Renowned Cuban essayist and poet, Roberto Fernández Retamar, would have celebrated his ninetieth birthday on June 9th.
The Havana based Casa de las Américas cultural institution, which welcomed him for long as president until his passing last year, has organized different tributes on the internet and the social media. According to a note by the institution, Retamar ... ‘left us essential texts on José Martí and on the cultural decolonization of our America and the entire South. He made Casa de las Américas magazine one of the most important in the Spanish-American world. ’

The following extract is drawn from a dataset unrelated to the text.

Relaxed structures: C12H12S4

Hydrostatic pressure was applied to C12H12S4. The atoms and the lattice relaxed at each pressure.

C12H12S4 (P21/c), relaxed in r2SCAN+D3(BJ)-ATM:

The entity reports that a specialized section under the name of Noventa Años con Roberto (Ninety years with Roberto) is available on the www.casadelasamericas.org website, where the unpublished works sent to a colloquium set to be held to mark the important event will be published, as well as the bibliography and the photo exhibition ‘Roberto in the House.’ In addition, beginning on June 9th at 10:00 a.m. Casa de las Américas Library, located on Line and G, in Vedado, will bear its name. ‘Roberto was the most faithful reader of this Library and the one who donated the most funds to it for more than 50 years. His first posthumous book, Alternativas de Ariel, is in the institution’s funds.’
The Center for Studies on Cuban National Hero José Marti (CEM) will also pay tribute on June 9 to the 90th anniversary of the birth of Fernández Retamar, who was the center’s cofounder-director and one of the intellectuals who best studied the work of José Martí. To mark the anniversary the updated Bibliography of Fernández Retamar will be available on the CEM portal (www.josemarti.cu). The Retamar works accessible on the social media through the portal cover from his first approaches to the National Hero’s work until his last contributions.
When almost all of his contemporaries lived in exile or could do nothing but feed off their own skepticism, not without reason Retamar wrote Patrias y Elegía as an anthem. He was a precursor of emancipation and decolonizing ideas, which had their highest expression in the now classic Caliban essay, from 1971, a defense of popular culture and its hegemonic values against a totally spurious concept of civilization.